> What is required
Using the data that follows, return exactly the lines from the one that contains "bands 3.89 eV |" through the one that contains "bands 4.46 eV |", ends included.
*** Data Section Begins ***
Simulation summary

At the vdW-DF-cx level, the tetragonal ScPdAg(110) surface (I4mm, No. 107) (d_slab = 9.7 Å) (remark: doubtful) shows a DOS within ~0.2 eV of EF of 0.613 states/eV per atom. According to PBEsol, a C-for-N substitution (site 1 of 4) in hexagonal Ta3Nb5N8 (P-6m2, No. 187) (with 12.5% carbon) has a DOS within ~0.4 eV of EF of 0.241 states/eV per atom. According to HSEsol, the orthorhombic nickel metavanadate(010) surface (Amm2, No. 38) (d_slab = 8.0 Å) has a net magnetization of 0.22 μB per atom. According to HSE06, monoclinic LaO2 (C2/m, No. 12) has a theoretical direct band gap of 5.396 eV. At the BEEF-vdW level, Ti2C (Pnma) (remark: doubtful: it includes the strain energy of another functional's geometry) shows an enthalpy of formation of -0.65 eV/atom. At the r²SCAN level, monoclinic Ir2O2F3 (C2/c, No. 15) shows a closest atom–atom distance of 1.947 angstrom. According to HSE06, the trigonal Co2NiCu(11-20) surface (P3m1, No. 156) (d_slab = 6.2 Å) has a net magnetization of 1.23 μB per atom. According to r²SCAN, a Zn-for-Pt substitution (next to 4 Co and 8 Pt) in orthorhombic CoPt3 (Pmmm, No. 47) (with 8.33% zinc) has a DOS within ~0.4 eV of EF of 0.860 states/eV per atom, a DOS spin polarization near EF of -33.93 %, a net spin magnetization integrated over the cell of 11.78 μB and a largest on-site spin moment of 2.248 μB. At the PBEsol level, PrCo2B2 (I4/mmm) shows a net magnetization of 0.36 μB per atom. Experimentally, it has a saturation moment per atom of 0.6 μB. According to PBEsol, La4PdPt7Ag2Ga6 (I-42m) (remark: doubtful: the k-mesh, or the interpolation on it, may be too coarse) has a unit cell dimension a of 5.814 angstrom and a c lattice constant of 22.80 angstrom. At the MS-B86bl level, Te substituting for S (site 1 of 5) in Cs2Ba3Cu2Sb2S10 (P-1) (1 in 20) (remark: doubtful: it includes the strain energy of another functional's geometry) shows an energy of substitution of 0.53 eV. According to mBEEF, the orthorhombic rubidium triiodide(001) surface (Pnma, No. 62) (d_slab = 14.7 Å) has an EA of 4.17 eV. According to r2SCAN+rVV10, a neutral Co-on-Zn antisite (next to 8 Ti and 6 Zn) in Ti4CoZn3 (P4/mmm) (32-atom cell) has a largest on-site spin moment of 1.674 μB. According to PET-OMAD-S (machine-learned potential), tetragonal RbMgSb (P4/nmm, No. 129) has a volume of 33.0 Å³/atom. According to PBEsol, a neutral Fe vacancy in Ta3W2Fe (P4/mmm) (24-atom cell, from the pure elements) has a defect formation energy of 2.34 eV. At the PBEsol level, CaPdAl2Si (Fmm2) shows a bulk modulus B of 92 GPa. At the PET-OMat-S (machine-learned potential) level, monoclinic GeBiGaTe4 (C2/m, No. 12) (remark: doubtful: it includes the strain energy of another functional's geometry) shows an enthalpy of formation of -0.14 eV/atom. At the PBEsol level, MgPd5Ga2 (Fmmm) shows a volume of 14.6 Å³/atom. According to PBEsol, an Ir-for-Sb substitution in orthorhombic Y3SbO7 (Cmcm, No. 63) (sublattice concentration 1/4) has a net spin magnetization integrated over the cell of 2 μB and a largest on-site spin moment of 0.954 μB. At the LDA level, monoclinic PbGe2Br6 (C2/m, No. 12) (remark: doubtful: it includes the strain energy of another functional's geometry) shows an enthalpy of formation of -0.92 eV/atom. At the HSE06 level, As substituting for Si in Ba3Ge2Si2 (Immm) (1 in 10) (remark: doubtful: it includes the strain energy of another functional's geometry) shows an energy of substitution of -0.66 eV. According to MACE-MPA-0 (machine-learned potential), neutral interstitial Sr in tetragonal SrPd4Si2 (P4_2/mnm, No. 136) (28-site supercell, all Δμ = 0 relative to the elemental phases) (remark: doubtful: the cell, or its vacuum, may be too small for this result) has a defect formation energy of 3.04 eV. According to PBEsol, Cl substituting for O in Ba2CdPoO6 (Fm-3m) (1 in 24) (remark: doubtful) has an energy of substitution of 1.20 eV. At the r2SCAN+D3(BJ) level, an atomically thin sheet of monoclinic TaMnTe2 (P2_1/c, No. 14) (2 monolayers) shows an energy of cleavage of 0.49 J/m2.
*** Data Section Ends ***
*** Data Section Begins ***
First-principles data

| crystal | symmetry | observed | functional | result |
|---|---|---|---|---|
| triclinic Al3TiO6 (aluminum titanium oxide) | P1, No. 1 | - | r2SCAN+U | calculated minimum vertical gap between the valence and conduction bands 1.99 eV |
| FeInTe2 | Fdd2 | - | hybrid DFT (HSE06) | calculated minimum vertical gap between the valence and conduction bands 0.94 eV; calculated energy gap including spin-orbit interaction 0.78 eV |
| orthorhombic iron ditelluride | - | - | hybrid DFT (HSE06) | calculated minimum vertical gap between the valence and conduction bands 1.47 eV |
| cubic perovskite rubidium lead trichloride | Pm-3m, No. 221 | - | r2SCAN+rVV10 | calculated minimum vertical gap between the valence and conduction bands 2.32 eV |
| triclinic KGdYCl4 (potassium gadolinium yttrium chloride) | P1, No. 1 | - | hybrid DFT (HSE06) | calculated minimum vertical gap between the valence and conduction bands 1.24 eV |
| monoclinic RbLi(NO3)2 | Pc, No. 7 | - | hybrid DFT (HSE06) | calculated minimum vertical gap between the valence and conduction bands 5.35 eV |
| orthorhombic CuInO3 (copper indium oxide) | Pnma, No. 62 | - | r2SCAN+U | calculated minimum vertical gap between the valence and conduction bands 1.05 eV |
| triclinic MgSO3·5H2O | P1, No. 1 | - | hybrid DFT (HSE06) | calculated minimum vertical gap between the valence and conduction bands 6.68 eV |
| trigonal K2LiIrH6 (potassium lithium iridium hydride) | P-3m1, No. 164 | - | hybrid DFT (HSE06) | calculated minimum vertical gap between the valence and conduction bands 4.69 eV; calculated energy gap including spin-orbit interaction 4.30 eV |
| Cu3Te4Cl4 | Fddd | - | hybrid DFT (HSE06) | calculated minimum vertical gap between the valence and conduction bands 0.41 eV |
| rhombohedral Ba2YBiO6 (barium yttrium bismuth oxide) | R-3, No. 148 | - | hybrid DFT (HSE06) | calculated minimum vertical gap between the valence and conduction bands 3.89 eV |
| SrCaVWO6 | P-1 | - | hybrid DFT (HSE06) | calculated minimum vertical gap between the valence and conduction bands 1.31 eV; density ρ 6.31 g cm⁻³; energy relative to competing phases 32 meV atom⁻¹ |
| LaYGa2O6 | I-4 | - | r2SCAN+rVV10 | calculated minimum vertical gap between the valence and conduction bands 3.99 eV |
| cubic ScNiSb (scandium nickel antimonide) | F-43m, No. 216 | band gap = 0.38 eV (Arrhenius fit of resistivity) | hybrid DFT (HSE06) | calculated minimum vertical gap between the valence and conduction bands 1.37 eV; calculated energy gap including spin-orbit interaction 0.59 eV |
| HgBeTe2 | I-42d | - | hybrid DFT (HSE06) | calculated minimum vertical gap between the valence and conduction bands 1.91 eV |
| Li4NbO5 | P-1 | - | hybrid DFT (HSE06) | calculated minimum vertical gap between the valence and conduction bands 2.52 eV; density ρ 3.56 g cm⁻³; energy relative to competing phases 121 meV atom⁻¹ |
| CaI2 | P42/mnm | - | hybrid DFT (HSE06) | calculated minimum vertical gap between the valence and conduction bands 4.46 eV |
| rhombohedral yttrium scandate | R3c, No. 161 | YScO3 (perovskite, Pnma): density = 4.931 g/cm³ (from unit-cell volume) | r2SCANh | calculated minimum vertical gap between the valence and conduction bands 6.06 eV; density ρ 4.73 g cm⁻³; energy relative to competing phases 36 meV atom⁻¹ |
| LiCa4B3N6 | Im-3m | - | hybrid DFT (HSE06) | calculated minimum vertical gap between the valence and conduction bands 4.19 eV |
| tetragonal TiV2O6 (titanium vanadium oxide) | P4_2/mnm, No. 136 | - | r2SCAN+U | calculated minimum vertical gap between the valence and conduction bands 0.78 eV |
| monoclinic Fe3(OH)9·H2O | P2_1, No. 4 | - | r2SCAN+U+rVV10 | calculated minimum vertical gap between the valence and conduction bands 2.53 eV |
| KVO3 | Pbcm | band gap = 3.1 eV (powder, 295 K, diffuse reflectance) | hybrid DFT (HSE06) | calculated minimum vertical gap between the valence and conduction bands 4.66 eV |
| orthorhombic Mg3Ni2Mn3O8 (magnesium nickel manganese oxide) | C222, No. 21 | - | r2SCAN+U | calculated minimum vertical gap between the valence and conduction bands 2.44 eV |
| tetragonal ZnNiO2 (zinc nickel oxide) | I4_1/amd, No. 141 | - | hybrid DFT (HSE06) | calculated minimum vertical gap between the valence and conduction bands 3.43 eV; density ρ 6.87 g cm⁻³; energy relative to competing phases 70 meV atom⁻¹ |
*** Data Section Ends ***
*** Data Section Begins ***
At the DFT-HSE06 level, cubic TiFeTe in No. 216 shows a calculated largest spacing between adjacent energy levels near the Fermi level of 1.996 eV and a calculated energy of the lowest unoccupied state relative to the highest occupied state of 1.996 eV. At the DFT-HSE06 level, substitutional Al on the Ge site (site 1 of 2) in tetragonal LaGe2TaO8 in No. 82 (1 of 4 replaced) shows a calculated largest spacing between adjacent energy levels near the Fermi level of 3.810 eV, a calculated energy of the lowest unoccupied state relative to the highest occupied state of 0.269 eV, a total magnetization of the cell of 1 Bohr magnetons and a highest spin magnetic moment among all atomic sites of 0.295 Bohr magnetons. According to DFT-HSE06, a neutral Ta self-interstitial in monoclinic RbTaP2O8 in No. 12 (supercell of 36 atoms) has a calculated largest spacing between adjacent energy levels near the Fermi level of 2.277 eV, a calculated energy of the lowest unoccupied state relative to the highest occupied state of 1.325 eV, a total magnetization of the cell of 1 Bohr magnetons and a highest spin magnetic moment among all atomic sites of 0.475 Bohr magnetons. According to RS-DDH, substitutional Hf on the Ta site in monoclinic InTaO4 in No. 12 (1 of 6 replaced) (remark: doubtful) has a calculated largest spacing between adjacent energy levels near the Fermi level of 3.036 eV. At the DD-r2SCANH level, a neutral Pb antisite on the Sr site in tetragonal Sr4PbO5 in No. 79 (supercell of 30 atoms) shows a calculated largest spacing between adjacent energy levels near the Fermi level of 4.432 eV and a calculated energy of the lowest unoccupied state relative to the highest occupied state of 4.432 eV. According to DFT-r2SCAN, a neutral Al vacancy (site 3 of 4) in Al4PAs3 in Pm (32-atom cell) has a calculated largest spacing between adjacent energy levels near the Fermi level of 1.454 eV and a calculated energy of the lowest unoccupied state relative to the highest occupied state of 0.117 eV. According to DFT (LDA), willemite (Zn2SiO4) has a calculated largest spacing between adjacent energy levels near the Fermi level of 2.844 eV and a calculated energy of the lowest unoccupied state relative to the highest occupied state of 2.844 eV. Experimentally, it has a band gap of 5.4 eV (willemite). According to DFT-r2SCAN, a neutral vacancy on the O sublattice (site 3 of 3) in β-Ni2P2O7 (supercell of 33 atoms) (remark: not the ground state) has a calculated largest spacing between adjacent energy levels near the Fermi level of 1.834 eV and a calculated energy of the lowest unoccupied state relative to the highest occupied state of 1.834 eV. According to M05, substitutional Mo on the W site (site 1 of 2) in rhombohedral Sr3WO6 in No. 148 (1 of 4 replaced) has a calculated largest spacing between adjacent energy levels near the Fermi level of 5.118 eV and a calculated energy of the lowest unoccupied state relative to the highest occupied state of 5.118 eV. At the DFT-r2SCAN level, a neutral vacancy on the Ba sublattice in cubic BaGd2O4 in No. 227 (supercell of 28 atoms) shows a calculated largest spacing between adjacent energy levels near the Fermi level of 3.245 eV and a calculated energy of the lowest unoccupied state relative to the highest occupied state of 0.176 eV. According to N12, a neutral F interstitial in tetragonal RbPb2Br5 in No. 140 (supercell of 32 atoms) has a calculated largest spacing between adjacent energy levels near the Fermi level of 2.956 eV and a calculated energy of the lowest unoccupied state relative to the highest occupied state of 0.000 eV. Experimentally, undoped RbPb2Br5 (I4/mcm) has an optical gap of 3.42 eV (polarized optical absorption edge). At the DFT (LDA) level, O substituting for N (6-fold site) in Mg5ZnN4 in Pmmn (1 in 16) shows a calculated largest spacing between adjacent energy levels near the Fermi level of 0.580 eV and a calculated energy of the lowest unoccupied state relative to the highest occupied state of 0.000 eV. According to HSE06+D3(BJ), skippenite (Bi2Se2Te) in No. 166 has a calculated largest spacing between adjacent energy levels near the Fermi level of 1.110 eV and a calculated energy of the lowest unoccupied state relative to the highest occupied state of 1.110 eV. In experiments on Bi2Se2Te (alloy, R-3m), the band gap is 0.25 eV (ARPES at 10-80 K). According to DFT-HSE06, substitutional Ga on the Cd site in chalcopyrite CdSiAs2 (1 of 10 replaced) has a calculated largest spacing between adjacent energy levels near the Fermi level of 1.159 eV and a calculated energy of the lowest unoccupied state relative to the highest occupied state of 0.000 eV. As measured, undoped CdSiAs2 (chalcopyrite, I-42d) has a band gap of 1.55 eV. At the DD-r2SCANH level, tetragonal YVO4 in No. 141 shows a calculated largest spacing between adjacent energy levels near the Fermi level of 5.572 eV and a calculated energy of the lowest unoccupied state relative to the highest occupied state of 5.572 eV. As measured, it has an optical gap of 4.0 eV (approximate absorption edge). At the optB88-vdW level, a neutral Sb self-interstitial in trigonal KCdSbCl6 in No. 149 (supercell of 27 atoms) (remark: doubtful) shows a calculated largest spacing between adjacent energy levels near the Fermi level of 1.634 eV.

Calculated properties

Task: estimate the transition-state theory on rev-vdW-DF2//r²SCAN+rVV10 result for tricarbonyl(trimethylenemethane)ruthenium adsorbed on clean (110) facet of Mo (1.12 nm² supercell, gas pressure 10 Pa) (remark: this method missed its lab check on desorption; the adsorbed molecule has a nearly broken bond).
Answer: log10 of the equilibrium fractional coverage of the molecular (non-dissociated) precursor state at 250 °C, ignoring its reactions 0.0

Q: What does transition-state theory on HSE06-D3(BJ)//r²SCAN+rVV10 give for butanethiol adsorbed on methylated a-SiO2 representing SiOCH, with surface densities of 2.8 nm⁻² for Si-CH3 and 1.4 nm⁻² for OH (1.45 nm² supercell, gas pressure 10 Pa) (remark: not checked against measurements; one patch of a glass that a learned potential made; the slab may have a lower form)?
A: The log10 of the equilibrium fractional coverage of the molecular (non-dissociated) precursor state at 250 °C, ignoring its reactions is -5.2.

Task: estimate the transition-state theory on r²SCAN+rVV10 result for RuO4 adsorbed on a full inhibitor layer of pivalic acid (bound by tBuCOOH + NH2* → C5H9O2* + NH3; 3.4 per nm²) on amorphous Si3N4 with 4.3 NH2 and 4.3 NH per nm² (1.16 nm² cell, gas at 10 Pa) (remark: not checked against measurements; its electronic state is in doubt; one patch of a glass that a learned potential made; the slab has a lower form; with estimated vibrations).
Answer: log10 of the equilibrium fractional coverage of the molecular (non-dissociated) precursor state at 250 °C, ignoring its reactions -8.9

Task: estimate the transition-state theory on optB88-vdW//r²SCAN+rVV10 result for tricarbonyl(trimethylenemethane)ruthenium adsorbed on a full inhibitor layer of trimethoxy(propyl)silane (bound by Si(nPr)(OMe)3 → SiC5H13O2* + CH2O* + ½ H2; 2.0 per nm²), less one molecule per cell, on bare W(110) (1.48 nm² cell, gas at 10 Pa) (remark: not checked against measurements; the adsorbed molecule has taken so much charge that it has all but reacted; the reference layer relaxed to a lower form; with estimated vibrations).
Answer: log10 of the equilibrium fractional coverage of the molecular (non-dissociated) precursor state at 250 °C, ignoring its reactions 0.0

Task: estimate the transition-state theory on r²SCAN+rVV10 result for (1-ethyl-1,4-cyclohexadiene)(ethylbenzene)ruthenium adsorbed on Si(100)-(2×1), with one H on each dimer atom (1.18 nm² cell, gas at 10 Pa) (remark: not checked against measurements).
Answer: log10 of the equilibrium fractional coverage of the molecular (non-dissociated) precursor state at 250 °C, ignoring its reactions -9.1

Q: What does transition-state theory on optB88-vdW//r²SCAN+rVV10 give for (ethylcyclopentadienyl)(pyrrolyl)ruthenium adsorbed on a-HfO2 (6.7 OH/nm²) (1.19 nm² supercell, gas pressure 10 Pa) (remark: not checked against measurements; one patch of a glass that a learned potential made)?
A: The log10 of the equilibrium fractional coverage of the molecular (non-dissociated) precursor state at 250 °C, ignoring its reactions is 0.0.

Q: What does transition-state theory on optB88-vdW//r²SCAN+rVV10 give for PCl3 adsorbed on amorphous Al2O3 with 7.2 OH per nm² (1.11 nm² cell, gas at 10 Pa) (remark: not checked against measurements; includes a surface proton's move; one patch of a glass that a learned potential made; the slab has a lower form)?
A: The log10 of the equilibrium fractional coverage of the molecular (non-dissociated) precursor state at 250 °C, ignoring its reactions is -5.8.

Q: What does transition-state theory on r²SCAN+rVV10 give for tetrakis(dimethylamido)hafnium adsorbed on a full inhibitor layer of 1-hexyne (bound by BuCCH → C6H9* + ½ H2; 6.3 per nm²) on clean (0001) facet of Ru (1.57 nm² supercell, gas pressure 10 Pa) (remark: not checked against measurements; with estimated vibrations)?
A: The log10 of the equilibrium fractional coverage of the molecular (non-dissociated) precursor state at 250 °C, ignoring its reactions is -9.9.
*** Data Section Ends ***
> Exercise response
| rhombohedral Ba2YBiO6 (barium yttrium bismuth oxide) | R-3, No. 148 | - | hybrid DFT (HSE06) | calculated minimum vertical gap between the valence and conduction bands 3.89 eV |
| SrCaVWO6 | P-1 | - | hybrid DFT (HSE06) | calculated minimum vertical gap between the valence and conduction bands 1.31 eV; density ρ 6.31 g cm⁻³; energy relative to competing phases 32 meV atom⁻¹ |
| LaYGa2O6 | I-4 | - | r2SCAN+rVV10 | calculated minimum vertical gap between the valence and conduction bands 3.99 eV |
| cubic ScNiSb (scandium nickel antimonide) | F-43m, No. 216 | band gap = 0.38 eV (Arrhenius fit of resistivity) | hybrid DFT (HSE06) | calculated minimum vertical gap between the valence and conduction bands 1.37 eV; calculated energy gap including spin-orbit interaction 0.59 eV |
| HgBeTe2 | I-42d | - | hybrid DFT (HSE06) | calculated minimum vertical gap between the valence and conduction bands 1.91 eV |
| Li4NbO5 | P-1 | - | hybrid DFT (HSE06) | calculated minimum vertical gap between the valence and conduction bands 2.52 eV; density ρ 3.56 g cm⁻³; energy relative to competing phases 121 meV atom⁻¹ |
| CaI2 | P42/mnm | - | hybrid DFT (HSE06) | calculated minimum vertical gap between the valence and conduction bands 4.46 eV |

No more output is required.